January 28, 2008

Dividends – Excellent Returns Or Possible Cuts Likely?

If you look around at some of the larger companies in the market, you will find that due to the recent turmoil in global markets, a lot of stocks are trading at such low prices that their dividend yield is extremely generous at the moment.

For instance, let's take a snapshot of some of the high yielding FTSE 100 companies at today's prices:

- Lloyds TSB – 8.1%
- Taylor Wimpey – 8.05%
- Royal Bank of Scotland – 7.91%
- Kingfisher – 7.75%
- Alliance and Leicester – 7.46%

However, before you rush in to snap up some of these high-yielding shares, you should remember that if we do get hit hard by a recession and these same companies suffer a dip in earnings in the next few years, then it's extremely likely that they will drop their dividend payouts.
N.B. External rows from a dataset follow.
r2SCAN gives A-type neodymia a frequency ω of the strongest infrared-active mode of 204 1/cm, an integrated molar absorption coefficient of the strongest IR band of 1803 km/mol, a total integrated IR intensity of 4386 km/mol and an ω$_{LO}$,max of 590 1/cm.

r2SCAN predicts that Li$_{5}$ReO$_{6}$ in C2/m, no. 12 has a frequency ω of the strongest infrared-active mode of 292 1/cm, an integrated molar absorption coefficient of the strongest IR band of 1693 km/mol, a total integrated IR intensity of 9890 km/mol and an ω$_{LO}$,max of 803 1/cm.

r2SCAN and HSE06 predicts that Gd2Ge2O7 in P41212 has a frequency ω of the strongest infrared-active mode of 668 1/cm, an integrated molar absorption coefficient of the strongest IR band of 1759 km/mol, a total integrated IR intensity of 7974 km/mol and an ω$_{LO}$,max of 887 1/cm.

r2SCAN+rVV10 and r2SCAN predicts that Hg$_{2}$GeSe$_{4}$ in I-4, no. 82 has a frequency ω of the strongest infrared-active mode of 255 1/cm, an integrated molar absorption coefficient of the strongest IR band of 446 km/mol, a total integrated IR intensity of 1301 km/mol and an ω$_{LO}$,max of 290 1/cm.

PBEsol+U predicts that pyrochlore Tm$_{2}$Ru$_{2}$O$_{7}$ has a frequency ω of the strongest infrared-active mode of 591 1/cm, an integrated molar absorption coefficient of the strongest IR band of 5057 km/mol, a total integrated IR intensity of 11045 km/mol and an ω$_{LO}$,max of 703 1/cm.

r2SCAN predicts that scheelite-type YVO4 in I41/a has a frequency ω of the strongest infrared-active mode of 749 1/cm, an integrated molar absorption coefficient of the strongest IR band of 3277 km/mol, a total integrated IR intensity of 6435 km/mol and an ω$_{LO}$,max of 920 1/cm.

r2SCAN+U and HSE06 predicts that FeGaSbO$_{6}$ in C2/c, no. 15 has a frequency ω of the strongest infrared-active mode of 533 1/cm, an integrated molar absorption coefficient of the strongest IR band of 1042 km/mol, a total integrated IR intensity of 8726 km/mol and an ω$_{LO}$,max of 738 1/cm.

r2SCAN+rVV10 and r2SCAN predicts that Rb$_{4}$CdBr$_{6}$ in R-3c, no. 167 has a frequency ω of the strongest infrared-active mode of 112 1/cm, an integrated molar absorption coefficient of the strongest IR band of 213 km/mol, a total integrated IR intensity of 668 km/mol and an ω$_{LO}$,max of 151 1/cm.

r2SCAN+rVV10 and r2SCAN gives SnTe$_{2}$Se$_{6}$ in C2/m, no. 12 a frequency ω of the strongest infrared-active mode of 75 1/cm, an integrated molar absorption coefficient of the strongest IR band of 2357 km/mol, a total integrated IR intensity of 4979 km/mol and an ω$_{LO}$,max of 242 1/cm.

r2SCAN+rVV10 and r2SCAN gives C3H4AgN3 in Pna21 a frequency ω of the strongest infrared-active mode of 1479 1/cm, an integrated molar absorption coefficient of the strongest IR band of 77.4 km/mol, a total integrated IR intensity of 738 km/mol and an ω$_{LO}$,max of 3262 1/cm.

r2SCAN+rVV10 and r2SCAN gives CaAg$_{2}$SiSe$_{4}$ in I222, no. 23 a frequency ω of the strongest infrared-active mode of 404 1/cm, an integrated molar absorption coefficient of the strongest IR band of 395 km/mol, a total integrated IR intensity of 1935 km/mol and an ω$_{LO}$,max of 425 1/cm.

r2SCAN+U and HSE06 gives Ca$_{2}$CoSbO$_{6}$ in P2$_{1}$/c, no. 14 a frequency ω of the strongest infrared-active mode of 308 1/cm, an integrated molar absorption coefficient of the strongest IR band of 987 km/mol, a total integrated IR intensity of 9449 km/mol and an ω$_{LO}$,max of 738 1/cm.

r2SCAN+U and HSE06 predicts that CsFeMo2O8 in P-3 has a frequency ω of the strongest infrared-active mode of 792 1/cm, an integrated molar absorption coefficient of the strongest IR band of 6555 km/mol, a total integrated IR intensity of 11016 km/mol and an ω$_{LO}$,max of 964 1/cm.

r2SCAN gives Ca$_{2}$LaTaO$_{6}$ in Pc, no. 7 a frequency ω of the strongest infrared-active mode of 332 1/cm, an integrated molar absorption coefficient of the strongest IR band of 1047 km/mol, a total integrated IR intensity of 10119 km/mol and an ω$_{LO}$,max of 755 1/cm.

r2SCAN predicts that La$_{3}$SiO$_{2}$N$_{3}$ in Fmm2, no. 42 has a frequency ω of the strongest infrared-active mode of 829 1/cm, an integrated molar absorption coefficient of the strongest IR band of 1685 km/mol, a total integrated IR intensity of 12320 km/mol and an ω$_{LO}$,max of 912 1/cm.

r2SCAN+U and HSE06 predicts that MnSc2TiO6 in R3 has a frequency ω of the strongest infrared-active mode of 416 1/cm, an integrated molar absorption coefficient of the strongest IR band of 2950 km/mol, a total integrated IR intensity of 12191 km/mol and an ω$_{LO}$,max of 753 1/cm.

r2SCAN predicts that Sm2(CN2)3 in C2/m has a frequency ω of the strongest infrared-active mode of 2086 1/cm, an integrated molar absorption coefficient of the strongest IR band of 12372 km/mol, a total integrated IR intensity of 16265 km/mol and an ω$_{LO}$,max of 2249 1/cm.

r2SCAN gives Li4P2O7 in P-1 a frequency ω of the strongest infrared-active mode of 911 1/cm, an integrated molar absorption coefficient of the strongest IR band of 1042 km/mol, a total integrated IR intensity of 7297 km/mol and an ω$_{LO}$,max of 1256 1/cm.

r2SCAN gives RbNa$_{2}$BO$_{3}$ in Pmmn, no. 59 a frequency ω of the strongest infrared-active mode of 1148 1/cm, an integrated molar absorption coefficient of the strongest IR band of 1060 km/mol, a total integrated IR intensity of 3014 km/mol and an ω$_{LO}$,max of 1328 1/cm.

r2SCAN and HSE06 gives Yb2O2(CN2) in P-3m1 a frequency ω of the strongest infrared-active mode of 2126 1/cm, an integrated molar absorption coefficient of the strongest IR band of 4233 km/mol, a total integrated IR intensity of 7831 km/mol and an ω$_{LO}$,max of 2246 1/cm.

r2SCAN gives YbClF in P4/nmm, no. 129 a frequency ω of the strongest infrared-active mode of 226 1/cm, an integrated molar absorption coefficient of the strongest IR band of 185 km/mol, a total integrated IR intensity of 513 km/mol and an ω$_{LO}$,max of 381 1/cm.

r2SCAN+rVV10 and r2SCAN predicts that Cd$_{4}$Te$_{3}$Se in P-43m, no. 215 has a frequency ω of the strongest infrared-active mode of 144 1/cm, an integrated molar absorption coefficient of the strongest IR band of 722 km/mol, a total integrated IR intensity of 1070 km/mol and an ω$_{LO}$,max of 182 1/cm.

r2SCAN+rVV10 and r2SCAN predicts that NH4BAsO4F in Cc has a frequency ω of the strongest infrared-active mode of 900 1/cm, an integrated molar absorption coefficient of the strongest IR band of 1258 km/mol, a total integrated IR intensity of 8977 km/mol and an ω$_{LO}$,max of 3496 1/cm.

r2SCAN gives InGaAl2O6 in C2/c a frequency ω of the strongest infrared-active mode of 446 1/cm, an integrated molar absorption coefficient of the strongest IR band of 1055 km/mol, a total integrated IR intensity of 6519 km/mol and an ω$_{LO}$,max of 915 1/cm.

So although they may look attractive now, if these companies cut their dividends in the near future then investors will no longer have a good reason to buy them and their share price could drop significantly.

Therefore in theory you could potentially lose out on two fronts – a reduced dividend and a loss in capital if the share price drops in the future.

This is the dilemma all high-yield investors are faced with at the moment. You have to ask yourself if a dividend cut is likely in the foreseeable future. If not, then yes there are some very attractive looking companies out there, particularly if you are planning to tuck them away for the long-term and pick up the dividends every year.